▸ **WHAT TO DO**:
According to the museum text on the brooch Large Star, which company's logo was transformed into the piece called Soft Star?

▸ **TEXT SEGMENT**:
Large Star

Warwick Freeman (New Zealander, b.1953), Artist 1992 © All rights reserved See full details

Object Detail


Description
Large Star has been fabricated from two layers of pearl shell joined together - a technical solution to the problem of attaching the findings (a pin and catch) to the brooch. The red paint that runs along the notched edge of the brooch has two functions. On the one hand, it gives Freeman a way to complicate the meanings that pearl shell carries with it - evoking Pacific adornment, for example, or acting as a sign of the Pacific, of islands and of nature. On the other hand, the paint has a technical purpose, obscuring the glue line that runs through the edges of the star.

A star is born
The star motif first emerged in Freeman's work in the late 1980s. In its initial form it was attached to a scoria heart - another of Freeman's signature motifs of the period. Large Star, so named because it was bigger than the star form Freeman was using elsewhere - was first produced for an exhibition at Gallerie Ra, Amsterdam, in 1989. In a notebook from 1989 Freeman wrote: 'A Pacific Star - simple, flat, open star - whetu.' Freeman made two versions of the star for the show at Gallerie Ra, but finally settled on the Large Star version in 1990.

I collect stars
Since the late 1980s Freeman has been involved with a project called 'I collect stars', in which he collects images of four pointed stars. Sometimes these ready-made forms have found their way into jewellery - the star in the Chase Manhattan Bank logo in New York became a piece called Hard Star, while the Miller's beer logo was transformed into a piece called Soft Star.

Origins
Large Star isn't so directly connected to a found design, but, like all of Freeman's work, it has complicated origins. The notching around the edges of the brooch is a reference to Pacific adornments made of shell that Freeman saw in the Auckland Museum in the 1980s, and which were important for the development of contemporary jewellery in the 1980s. Large Star, though, doesn't just reproduce Pacific techniques, or use them in the same way as the original models. In this sense, the red paint is a kind of speech marks, a way of highlighting the differences between Freeman's work and the sources that inform his jewellery process.

▸ **AVAILABLE DATA**:

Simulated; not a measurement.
{"material": "Os(0001) on Sr-ended SrHfO₃(010) (orthorhombic perovskite structure)", "family": "metal films on oxides and halides", "design": {"metal": "Os(0001)", "substrate": "SrHfO3(010):Sr"}, "interface": "Os(0001) on Sr-ended SrHfO₃(010) (orthorhombic perovskite structure)", "metal_structure": "hcp", "model": "A clean film on a clean face, at 0 K. It is strained to a common cell with at least six of its atoms to a layer, and never to a smaller one or a multiple of that, even where the two lattices match, so it usually meets the face at many different sites. The work of adhesion is the work to part them, or twice the metal's surface energy if that is less. The contact angle follows from it by the Young–Dupré equation.", "method": "r²SCAN+rVV10 with PAW at 450 eV, in the DFT code. The learned potential PET-MAD searched for the face's reconstruction and the film's placing, and DFT relaxed the lowest that it found, with the ceramic's lower half held and the film's outer layers rigid. There is no dipole correction. Each material's crystal and surface energy, and an insulator's band edges, were calculated once beforehand, and aren't among this design's timed runs.", "check_against_measurements": {"summary": "The work of adhesion was compared with published wetting, mostly read at second hand (Harding 1970, Ogino 1973, Li 1992, Gladkikh 2015, and others). Nearly all is of liquid drops, whose works were divided by 0.78, the median ratio of the liquids' measured tensions to the calculated surface energies. On 46 pairs, changes were 0.73 J/m² off, against 0.84 for predicting none, but changes of substrate alone were no better than predicting none, and Fe, Co and Ni on silica came out about 1 J/m² too low. So the least change is supported only for a change of metal. A single contact angle, fitted to all pairs, does better, at 0.60. Pairs that reacted in the laboratory were left out, though some are allowed here, such as Ti on MgO. The angle was not scored, and the height and the barrier are unchecked. Three pairs that were found later, on Y₂O₃ and BaTiO₃, were missed by 0.4 to 0.6 J/m², and leave those figures nearly as they are. Only 16 of the listed crystals were compared, so the rest are unchecked, as are films of Sb, Bi and compounds.", "properties": {"work of adhesion": {"bar": "missed, with an error in a change of 0.73 J/m² where at most 0.45 was allowed, and 73% of signs right where 80% were needed", "least_change_taken_as_resolved": "0.8 J/m²"}}, "failed": {"a work of adhesion's change between two substrates": "an error in a change of 0.68 J/m², against a bar of 0.45 and 0.60 for predicting no change"}}, "warnings": ["This face's ending names its highest atoms, or an ionic crystal's highest cation, which needn't make up its whole outer plane."], "work_of_adhesion_J_per_m2": 0.95, "work_to_part_J_per_m2": 0.95, "work_to_part_before_sides_relax_J_per_m2": 1.44, "work_to_part_by_PET_MAD_J_per_m2": 0.61, "given_back_as_sides_relax_J_per_m2": {"film": 0.23, "ceramic": 0.26}, "contact_angle_degrees": 138, "metal_surface_energy_J_per_m2": 3.64, "ceramic_surface_energy_mean_of_both_faces_J_per_m2": 1.52, "first_layer_above_highest_ceramic_atom_angstrom": 2.39, "first_layer_to_nearest_ceramic_atom": {"Os–Sr": {"least_angstrom": 2.86, "mean_angstrom": 3.21, "film_atoms": 15, "film_atoms_near_the_least": 6, "near_means_within_angstrom": 0.35}, "Os–O": {"least_angstrom": 2.32, "mean_angstrom": 2.97, "film_atoms": 15, "film_atoms_near_the_least": 6, "near_means_within_angstrom": 0.35}, "Os–Hf": {"least_angstrom": 4.36, "mean_angstrom": 4.75, "film_atoms": 15, "film_atoms_near_the_least": 6, "near_means_within_angstrom": 0.35}}, "in_the_top_angstrom_of_a_cell_of_the_bare_face": "2 O and 2 Sr", "area_angstrom2": 99.8, "film_principal_strains": [0.035, -0.0044], "angle_as_laid_between_film_shortest_in_plane_bond_and_face_shortest_repeat_degrees": 15.9, "k_mesh": [3, 2, 1], "electron_barrier_with_HSE06_edges_eV": 2.47, "ceramic_HSE06_gap_on_its_mesh_eV": 5.88, "barrier_range_over_the_middle_atoms_eV": 0.98, "barrier_definition": "The bulk's HSE06 conduction edge, lined up on the electrostatic potential at the slab's middle atoms, less the slab's r²SCAN+rVV10 Fermi level. The range is the span of those atoms' line-ups. That span is between single sites of a thin, relaxed slab, and isn't the mean's error. In 173 test designs the innermost atoms alone moved the mean by at most about 0.25 eV.", "bulk_HSE06_and_r2SCAN_edges_seconds_on_16_CPUs": 79, "crystals": ["SrHfO₃ is indexed in Pnma, with a = 5.781 Å, b = 8.139 Å, c = 5.754 Å, as DFT relaxed it. It started from the Materials Project's entry mp-3378, which PET-MAD relaxed first."], "structure_relaxed_by_PET_MAD": {"cell_angstrom": [[5.754, 5.781, 0.0], [-11.507, 5.781, 0.0], [0.0, 0.0, 26.56]], "elements": ["Sr", "Sr", "Sr", "Sr", "Sr", "Sr", "O", "O", "O", "O", "O", "O", "O", "O", "O", "O", "O", "O", "Hf", "Hf", "Hf", "Hf", "Hf", "Hf", "O", "O", "O", "O", "O", "O", "Sr", "Sr", "Sr", "Sr", "Sr", "Sr", "O", "O", "O", "O", "O", "O", "O", "O", "O", "O", "O", "O", "Hf", "Hf", "Hf", "Hf", "Hf", "Hf", "O", "O", "O", "O", "O", "O", "Os", "Os", "Os", "Os", "Os", "Os", "Os", "Os", "Os", "Os", "Os", "Os", "Os", "Os", "Os", "Os", "Os", "Os", "Os", "Os", "Os", "Os", "Os", "Os", "Os", "Os", "Os", "Os", "Os", "Os", "Os", "Os", "Os", "Os", "Os", "Os", "Os", "Os", "Os", "Os", "Os", "Os", "Os", "Os", "Os", "Os", "Os", "Os", "Os", "Os", "Os", "Os", "Os", "Os", "Os", "Os", "Os", "Os", "Os", "Os"], "positions_angstrom": [[-0.073, 5.959, 11.692], [-5.78, 5.916, 11.678], [-0.098, 0.166, 11.672], [-2.805, 3.07, 11.657], [-2.862, 8.773, 11.681], [2.98, 3.002, 11.689], [-0.316, 2.804, 11.828], [-0.414, 8.586, 11.847], [-5.993, 8.456, 11.812], [-2.585, 5.881, 11.813], [-8.212, 5.682, 11.82], [3.127, 5.584, 11.866], [1.642, 7.435, 10.083], [-4.082, 7.459, 9.929], [1.654, 1.655, 10.046], [-4.501, 4.525, 10.058], [-4.537, 10.34, 10.057], [1.187, 4.565, 10.002], [-2.878, 5.807, 9.81], [-8.627, 5.779, 9.839], [2.844, 5.773, 9.846], [-5.763, 2.898, 9.84], [-5.741, 8.668, 9.812], [0.013, 2.897, 9.831], [-1.246, 1.226, 9.573], [-1.202, 7.006, 9.502], [-6.991, 7.022, 9.496], [-1.66, 4.121, 9.565], [-7.395, 4.125, 9.5], [4.099, 4.119, 9.561], [-2.844, 2.738, 7.725], [-2.844, 8.519, 7.725], [-8.598, 8.519, 7.725], [-0.032, 5.629, 7.725], [-5.786, 5.629, 7.725], [-5.786, 11.41, 7.725], [2.471, 5.868, 7.725], [-3.282, 5.868, 7.725], [-9.036, 5.868, 7.725], [-5.348, 2.977, 7.725], [-5.348, 8.758, 7.725], [0.405, 2.977, 7.725], [-1.515, 4.258, 6.043], [-7.269, 4.258, 6.043], [-7.269, 10.039, 6.043], [-1.362, 1.368, 6.042], [-1.362, 7.149, 6.042], [-7.115, 7.149, 6.042], [-5.697, 2.867, 5.801], [-5.697, 8.648, 5.801], [0.056, 2.867, 5.801], [-2.933, 5.758, 5.801], [-8.687, 5.758, 5.801], [2.821, 5.758, 5.801], [-4.426, 4.439, 5.5], [-4.426, 10.22, 5.5], [1.328, 4.439, 5.5], [1.549, 7.33, 5.503], [-4.205, 7.33, 5.503], [-9.958, 7.33, 5.503], [-1.23, 1.439, 14.666], [0.664, 3.359, 14.614], [-2.014, 4.145, 14.698], [-4.65, 4.849, 14.656], [-7.437, 5.683, 14.596], [-10.058, 6.447, 14.682], [2.614, 5.304, 14.562], [-0.081, 6.043, 14.716], [-2.761, 6.77, 14.603], [-5.486, 7.649, 14.6], [-8.138, 8.344, 14.712], [-3.929, 2.203, 14.674], [-0.809, 8.719, 14.564], [-3.597, 9.566, 14.671], [-6.222, 10.276, 14.684], [0.314, 1.812, 16.732], [2.205, 3.761, 16.696], [-0.439, 4.474, 16.754], [-3.146, 5.282, 16.746], [-5.844, 6.052, 16.674], [-8.501, 6.786, 16.757], [4.131, 5.66, 16.713], [1.493, 6.403, 16.734], [-1.25, 7.226, 16.715], [-3.908, 7.944, 16.688], [-6.577, 8.724, 16.76], [-2.372, 2.566, 16.746], [-5.081, 3.339, 16.731], [-7.721, 4.103, 16.687], [-4.683, 10.668, 16.763], [-1.23, 1.416, 18.904], [0.688, 3.343, 18.904], [-1.997, 4.114, 18.904], [-4.682, 4.885, 18.904], [-7.367, 5.656, 18.904], [-10.052, 6.427, 18.904], [2.606, 5.27, 18.904], [-0.079, 6.041, 18.904], [-2.764, 6.812, 18.904], [-5.449, 7.583, 18.904], [-8.134, 8.354, 18.904], [-3.914, 2.187, 18.904], [-0.846, 8.739, 18.904], [-3.531, 9.51, 18.904], [-6.216, 10.281, 18.904], [0.305, 1.802, 21.06], [2.223, 3.729, 21.06], [-0.462, 4.5, 21.06], [-3.147, 5.27, 21.06], [-5.832, 6.041, 21.06], [-8.518, 6.812, 21.06], [4.141, 5.656, 21.06], [1.456, 6.427, 21.06], [-1.229, 7.197, 21.06], [-3.914, 7.968, 21.06], [-6.6, 8.739, 21.06], [-2.38, 2.573, 21.06], [-5.065, 3.343, 21.06], [-7.75, 4.114, 21.06], [-4.682, 10.666, 21.06]]}, "structure_relaxed_by_DFT": {"cell_angstrom": [[5.754, 5.781, 0.0], [-11.507, 5.781, 0.0], [0.0, 0.0, 26.56]], "elements": ["Sr", "Sr", "Sr", "Sr", "Sr", "Sr", "O", "O", "O", "O", "O", "O", "O", "O", "O", "O", "O", "O", "Hf", "Hf", "Hf", "Hf", "Hf", "Hf", "O", "O", "O", "O", "O", "O", "Sr", "Sr", "Sr", "Sr", "Sr", "Sr", "O", "O", "O", "O", "O", "O", "O", "O", "O", "O", "O", "O", "Hf", "Hf", "Hf", "Hf", "Hf", "Hf", "O", "O", "O", "O", "O", "O", "Os", "Os", "Os", "Os", "Os", "Os", "Os", "Os", "Os", "Os", "Os", "Os", "Os", "Os", "Os", "Os", "Os", "Os", "Os", "Os", "Os", "Os", "Os", "Os", "Os", "Os", "Os", "Os", "Os", "Os", "Os", "Os", "Os", "Os", "Os", "Os", "Os", "Os", "Os", "Os", "Os", "Os", "Os", "Os", "Os", "Os", "Os", "Os", "Os", "Os", "Os", "Os", "Os", "Os", "Os", "Os", "Os", "Os", "Os", "Os"], "positions_angstrom": [[-0.051, 5.787, 11.499], [-5.702, 5.814, 11.549], [-0.112, 0.033, 11.493], [-2.759, 2.927, 11.48], [-2.923, 8.703, 11.562], [2.922, 2.928, 11.523], [0.028, 3.118, 11.866], [-0.504, 8.658, 11.832], [-5.915, 8.296, 11.822], [-2.682, 6.139, 11.823], [-8.106, 5.72, 11.824], [2.909, 5.516, 11.86], [1.529, 7.326, 10.059], [-4.197, 7.334, 9.813], [1.516, 1.486, 10.024], [-4.353, 4.381, 10.042], [-4.419, 10.209, 10.068], [1.328, 4.447, 9.8], [-2.878, 5.81, 9.791], [-8.602, 5.747, 9.83], [2.825, 5.761, 9.805], [-5.776, 2.881, 9.83], [-5.736, 8.623, 9.793], [0.056, 2.893, 9.803], [-1.376, 1.383, 9.702], [-1.28, 7.077, 9.456], [-7.129, 7.147, 9.458], [-1.532, 4.231, 9.633], [-7.292, 4.217, 9.446], [4.259, 4.27, 9.616], [-2.844, 2.738, 7.725], [-2.844, 8.519, 7.725], [-8.598, 8.519, 7.725], [-0.032, 5.629, 7.725], [-5.786, 5.629, 7.725], [-5.786, 11.41, 7.725], [2.471, 5.868, 7.725], [-3.282, 5.868, 7.725], [-9.036, 5.868, 7.725], [-5.348, 2.977, 7.725], [-5.348, 8.758, 7.725], [0.405, 2.977, 7.725], [-1.515, 4.258, 6.043], [-7.269, 4.258, 6.043], [-7.269, 10.039, 6.043], [-1.362, 1.368, 6.042], [-1.362, 7.149, 6.042], [-7.115, 7.149, 6.042], [-5.697, 2.867, 5.801], [-5.697, 8.648, 5.801], [0.056, 2.867, 5.801], [-2.933, 5.758, 5.801], [-8.687, 5.758, 5.801], [2.821, 5.758, 5.801], [-4.426, 4.439, 5.5], [-4.426, 10.22, 5.5], [1.328, 4.439, 5.5], [1.549, 7.33, 5.503], [-4.205, 7.33, 5.503], [-9.958, 7.33, 5.503], [-1.398, 1.419, 14.312], [0.461, 3.326, 14.135], [-2.172, 4.115, 14.34], [-4.76, 4.793, 14.299], [-7.658, 5.7, 14.137], [-10.22, 6.412, 14.326], [2.483, 5.305, 14.132], [-0.208, 6.025, 14.348], [-2.858, 6.679, 14.154], [-5.681, 7.721, 14.15], [-8.302, 8.336, 14.348], [-4.066, 2.192, 14.324], [-0.884, 8.681, 14.14], [-3.789, 9.602, 14.315], [-6.37, 10.282, 14.342], [0.154, 1.818, 16.338], [2.047, 3.743, 16.304], [-0.593, 4.481, 16.368], [-3.31, 5.288, 16.349], [-6.007, 6.052, 16.273], [-8.661, 6.794, 16.369], [3.965, 5.651, 16.342], [1.318, 6.398, 16.366], [-1.398, 7.21, 16.311], [-4.061, 7.936, 16.282], [-6.749, 8.719, 16.372], [-2.528, 2.56, 16.37], [-5.24, 3.341, 16.349], [-7.881, 4.103, 16.285], [-4.838, 10.661, 16.386], [-1.391, 1.419, 18.461], [0.527, 3.346, 18.461], [-2.158, 4.117, 18.461], [-4.843, 4.888, 18.461], [-7.528, 5.658, 18.461], [-10.213, 6.429, 18.461], [2.445, 5.273, 18.461], [-0.24, 6.044, 18.461], [-2.925, 6.815, 18.461], [-5.61, 7.585, 18.461], [-8.295, 8.356, 18.461], [-4.076, 2.19, 18.461], [-1.007, 8.742, 18.461], [-3.692, 9.512, 18.461], [-6.377, 10.283, 18.461], [0.144, 1.804, 20.616], [2.061, 3.731, 20.616], [-0.624, 4.502, 20.616], [-3.309, 5.273, 20.616], [-5.994, 6.044, 20.616], [-8.679, 6.815, 20.616], [3.979, 5.658, 20.616], [1.294, 6.429, 20.616], [-1.391, 7.2, 20.616], [-4.076, 7.971, 20.616], [-6.761, 8.742, 20.616], [-2.542, 2.575, 20.616], [-5.227, 3.346, 20.616], [-7.912, 4.117, 20.616], [-4.843, 10.669, 20.616]]}, "run_times": ["search of a film's placings with PET-MAD (120 atoms): 127 s on 16 vCPUs (AMD EPYC).", "r²SCAN+rVV10 relaxation of a slab, 5 runs (60 to 120 atoms): 46 to 949 s each on 16 vCPUs (AMD EPYC, Intel Xeon).", "r²SCAN+rVV10 levels of a slab (120 atoms): 126 s on 16 vCPUs (AMD EPYC)."]}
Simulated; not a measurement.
{"formula": "Ba2DyUO6", "space_group": "I4/m", "property": "relaxed structure and formation energy", "method": {"name": "r²SCAN+U (U = 1 eV on uranium)", "program": "our DFT code", "known_error": "On oxides and halides of Ce and uranium in our tests, it missed measured formation enthalpies by 0.04 eV per atom on average."}, "notes": ["A learned potential took the relaxation's first steps, and DFT finished it. No distortion of lower symmetry was looked for, except any that an order of spins or orbitals brings, so the crystal may be unstable against one.", "The values with spin–orbit coupling rest on a further run, with no atom moved and the spins started along c. All the others leave it out.", "The hull is built from a list of measured and predicted phases of these elements, in the same method. Most of those were relaxed by a learned potential and then loosely by DFT, which in a few left the potential's cell as it was.", "The energies of the metals with a U, and of O₂, F₂ and Cl₂, each have a shift that is fitted to measured formation enthalpies.", "A label such as O1 counts that element's sites, in the structure's order.", "Dy is calculated as trivalent, with its 4f electrons held in the core, so their moment and levels are left out. Its PAW file is pslibrary's, regenerated with an added f projector that was set by agreement with VASP.", "Holding 4f in the core leaves false steps in formation energy from one lanthanide to the next. In our tests against measurement, and relative to La₂O₃, the sesquioxides in plain r²SCAN are bound too weakly by 0.4 eV for each Pr, 0.25 for Nd and 0.1 for Sm, and too strongly by up to 0.1 for Tb to Er and 0.2 for Tm. Gd's and Lu's, with 4f in the valence, are 0.15 and 0.2 too weak on that scale. The steps are smaller in alloys. The energy above the hull mostly cancels these steps. A frozen 4f shell overstates the lanthanides' contraction. In our r²SCAN tests against measured cells, insulators' volumes were typically 2% too large with Pr or Nd and 1 to 2% too small with Dy to Tm, against 0.5% too large with Y, La or Lu.", "The moments on uranium are the spins alone, without the orbital moment, which opposes the spin and is usually as large or larger. The real moments on uranium, and their order, may be quite different, or they may vanish.", "Uranium has no stable isotope, so this crystal is radioactive.", "Its gap is called direct or indirect in the zone of the magnetic cell, which is twice as large as the crystal's primitive cell and folds its bands.", "The formation energy isn't corrected for spin–orbit coupling.", "In our tests on UO₂, CeO₂ and CeF₃, the gap in r²SCAN+U was about 1 to 3 eV too narrow (against the measured gaps in Chen and Kaltsoyannis, J. Phys. Chem. C 126, 11426, 2022; Lukens et al., Chemical Science, 2023; and Itoh et al., Journal of Luminescence, 2009).", "With spin–orbit coupling a gap in r²SCAN+U is usually too narrow, so it needn't be nearer the real one than the gap without.", "Its values with spin–orbit coupling are our DFT code's without it, plus the changes that VASP finds in r²SCAN+U, since our DFT code can't add it with our PAW files that hold 4f electrons in the core.", "r²SCAN+U can choose the wrong magnetic order, or give one to a crystal that really has none."], "caution": "Some of these results are doubtful; see the notes after them.", "values": {"formation_energy_eV_per_atom": -3.613, "energy_above_hull_meV_per_atom": 0, "band_gap_eV": 2.81, "gap_is_direct": true, "least_direct_gap_eV": 2.81, "density_g_per_cm3": 7.77, "volume_Å3_per_atom": 16.48, "magnetic_order_without_4f_moments": "antiferromagnetic", "kind_of_order_is_decided_in_this_method": false, "net_moment_without_4f_moments_μB_per_formula_unit": 0.0, "band_gap_with_spin_orbit_eV": 2.55, "dimensions_of_bonding": 3, "is_polar": false, "nearest_neighbours_Å": {"U–O": 2.16, "Dy–O": 2.25, "Ba–O": 2.79}, "neighbours": {"Ba": "12 O (4 at 2.79, 4 at 3.06 and 4 at 3.42 Å) [distorted BaO₁₂ cuboctahedron]", "Dy": "6 O (2 at 2.25 and 4 at 2.26 Å) [DyO₆ octahedron]", "U": "6 O at 2.16 Å [UO₆ octahedron]", "O1": "1 U at 2.16 Å, 1 Dy at 2.25 Å and 4 Ba at 3.06 Å", "O2": "1 U at 2.16 Å, 1 Dy at 2.26 Å and 4 Ba (2 at 2.79 and 2 at 3.42 Å)"}, "shortest_distances_of_other_pairs_Å": {"Ba–Dy": 3.77, "Ba–U": 3.77}, "lowest_mixture_of_other_formulas": [{"formula": "BaDy2O4", "space_group": "Pnma", "share_of_atoms": 0.35, "formation_energy_eV_per_atom": -3.697, "structure_is_from": "the Materials Project"}, {"formula": "Ba2U2O7", "space_group": "Imma", "share_of_atoms": 0.275, "formation_energy_eV_per_atom": -3.538, "structure_is_from": "the Materials Project"}, {"formula": "Ba17U11O42", "space_group": "P-1", "share_of_atoms": 0.219, "formation_energy_eV_per_atom": -3.412, "structure_is_from": "the Materials Project"}, {"formula": "Ba3UO6", "space_group": "P2_1/c", "share_of_atoms": 0.156, "formation_energy_eV_per_atom": -3.296, "structure_is_by_analogy": true}], "energy_above_that_mixture_meV_per_atom": -85}, "structure": {"cell": {"a": 6.116, "c": 8.814}, "sites": [["Ba", "4d", 0, 0.5, 0.25], ["Dy", "2a", 0, 0, 0], ["U", "2b", 0, 0, 0.5], ["O", "4e", 0, 0, 0.2554], ["O", "8h", 0.2041, 0.3078, 0]], "relaxed_in": "r²SCAN+U (U = 1 eV on uranium)", "before_relaxation": {"source": "a calculated one from the Alexandria database", "space_group": "I4/m", "cell": {"a": 6.165, "c": 8.872}, "sites": [["Ba", "4d", 0, 0.5, 0.25], ["Dy", "2a", 0, 0, 0], ["U", "2b", 0, 0, 0.5], ["O", "4e", 0, 0, 0.2559], ["O", "8h", 0.2068, 0.3063, 0]]}}, "notes_on_the_results": {"notes": ["Through its 12 O, Ba shares faces with 6 Ba, 4 Dy and 4 U, and corners with 12 Ba. Through its 6 O, Dy shares faces with 8 Ba, and corners with 6 U. Through its 6 O, U shares faces with 8 Ba, and corners with 6 Dy.", "The formation energy is relative to bcc Ba, hcp Dy (taken without spin, though weak 5d moments would lower that metal by about 20 meV per atom in r²SCAN with 4f frozen), uranium's fitted energy and O₂'s fitted energy.", "Another structure of this formula, one from OQMD in space group C2/m, lies 2 meV per atom below the crystal, which counts as a tie, and has nearly the same volume.", "The magnetic order is undecided, since the lowest states are too close to rank with confidence.", "The gap depends on the order: in r²SCAN+U and on the same k-points, another state, with a net moment of 1.0 μB per formula unit, has a gap that is 0.07 eV narrower.", "Occupations of the f shells' natural orbitals, out of 1 for each spin, with U = 1 eV on uranium: U, majority 1.00, 0.23 × 3, 0.08 × 3 and minority 0.18 × 3, 0.08 × 3, 0.00. These 5f orbitals are found without spin–orbit coupling, which would mix them, so the real states are combinations of them.", "The electrons with a U may settle in several states, and this is the lowest that a search found in this cell.", "In VASP's r²SCAN+U, the gap with spin–orbit coupling is 2.53 eV, against 2.79 eV without it. Its band edges weren't searched for again with spin–orbit coupling, so its gap with that may be too wide. VASP's runs for spin–orbit coupling didn't start from its filling of the orbitals, and with a U they may have ended in others."]}, "run_times": {"relaxation_and_ground_state": ["The learned potential PET-OMat, first guess at the structure, which DFT may not use (10 atoms): 8 s on 4 vCPUs (Intel Xeon).", "Our DFT code, r²SCAN+U single point, 9 runs: from 7 s (10 atoms, 4×4×4 k-mesh, light settings) to 70 s (10 atoms, 6×6×6 k-mesh, spin-polarised) on 4 vCPUs (Intel Xeon), summing to 5.6 min.", "Our DFT code, r²SCAN+U single point, 2 runs (20 atoms, spin-polarised): 25 s (32 k-points, light settings) and 60 s (108 k-points) on 16 vCPUs (Intel Xeon).", "Our DFT code, r²SCAN+U search for the lowest filling of the orbitals, 2 runs (spin-polarised, light settings): 36 s (20 atoms, 12 k-points) and 77 s (10 atoms, 16 k-points) on 4 vCPUs (Intel Xeon).", "Our DFT code, r²SCAN+U relaxation (10 atoms, 4×4×4 k-mesh, spin-polarised, 5 steps): 72 s on 4 vCPUs (Intel Xeon).", "Our DFT code, r²SCAN+U single point with band energies, 2 runs (20 atoms, 108 k-points, spin-polarised): 86 s (bands at 58 k-points) and 94 s (bands at 134 k-points) on 16 vCPUs (Intel Xeon)."]}}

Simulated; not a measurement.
{"formula": "TlMnInF6", "space_group": "P-31c", "property": "band gap", "method": {"name": "HSE06, without phonons or spin–orbit coupling, but for the values that name the coupling", "program": "dft", "known_error": "In our tests on 44 magnetic insulators of 3d metals, HSE06 missed the measured gap, mostly an edge of absorption, by 0.7 eV on average, and was usually too wide."}, "notes": ["The least direct gap is taken within one spin.", "HSE06's band edges were sought on its k-mesh, at points where the ground state's bands lie at or near their edges, and where its own levels pointed to a narrower gap. So a place that symmetry doesn't fix is usually taken from those bands, and is only rough.", "Excitations within a partly filled d shell can absorb light far below this gap.", "That is with the moments along c, and is only an estimate, since a magnet's band edges may be other states in the two methods.", "Coordinates of k are in the reciprocal axes of the conventional cell.", "The remaining notes are on the crystal's structure and ground state.", "r²SCAN+U can choose the wrong magnetic order, or give one to a crystal that really has none."], "caution": "The crystal's structure or ground state is in some doubt; see the notes after the results.", "values": {"band_gap_eV": 4.27, "gap_type": "indirect", "valence_top_at": "near k = (0.66, −0.32, 0.41)", "conduction_bottom_at": "Γ", "least_direct_gap_eV": 4.45, "least_direct_gap_at": "Γ", "band_gap_with_spin_orbit_eV": 4.21, "sizes_of_the_largest_moments_within_atomic_spheres_μB": {"Mn": 4.29}}, "structure": {"cell": {"a": 5.7, "c": 11.592}, "sites": [["Tl", "2b", 0, 0, 0], ["Mn", "2c", "1/3", "2/3", 0.25], ["In", "2d", "2/3", "1/3", 0.25], ["F", "12i", 0.0055, 0.3832, 0.6525]], "relaxed_in": "r²SCAN+U (U = 1.7 eV on Mn)", "starting_structure": "a calculated one from the Alexandria database"}, "ground_state": {"method": "r²SCAN+U", "program": "dft", "energy_above_hull_meV_per_atom": 36, "band_gap_eV": 3.19, "band_gap_with_spin_orbit_eV": 3.13, "magnetic_order": "ferromagnetic", "kind_of_order_is_decided_in_this_method": false}, "notes_on_the_results": {"notes": ["Both edges belong to the majority spin.", "The gap with spin–orbit coupling is HSE06's, less the 0.06 eV that the coupling takes from the gap in r²SCAN+U on this structure.", "The remaining notes are on the crystal's structure and ground state.", "The magnetic order is undecided, since the lowest states are too close to rank with confidence.", "The gap depends on the order: in r²SCAN+U and on the same k-points, another state, with opposed spins and no net moment, has a gap that is 0.14 eV wider."]}, "run_times": {"this_property": ["HSE06 single point with band energies (18 atoms, 32 k-points, bands at 1 k-point, spin-polarised): 55 s on 16 vCPUs (Intel Xeon)."]}}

▸ **ANSWER BOX**:
The Miller's beer logo.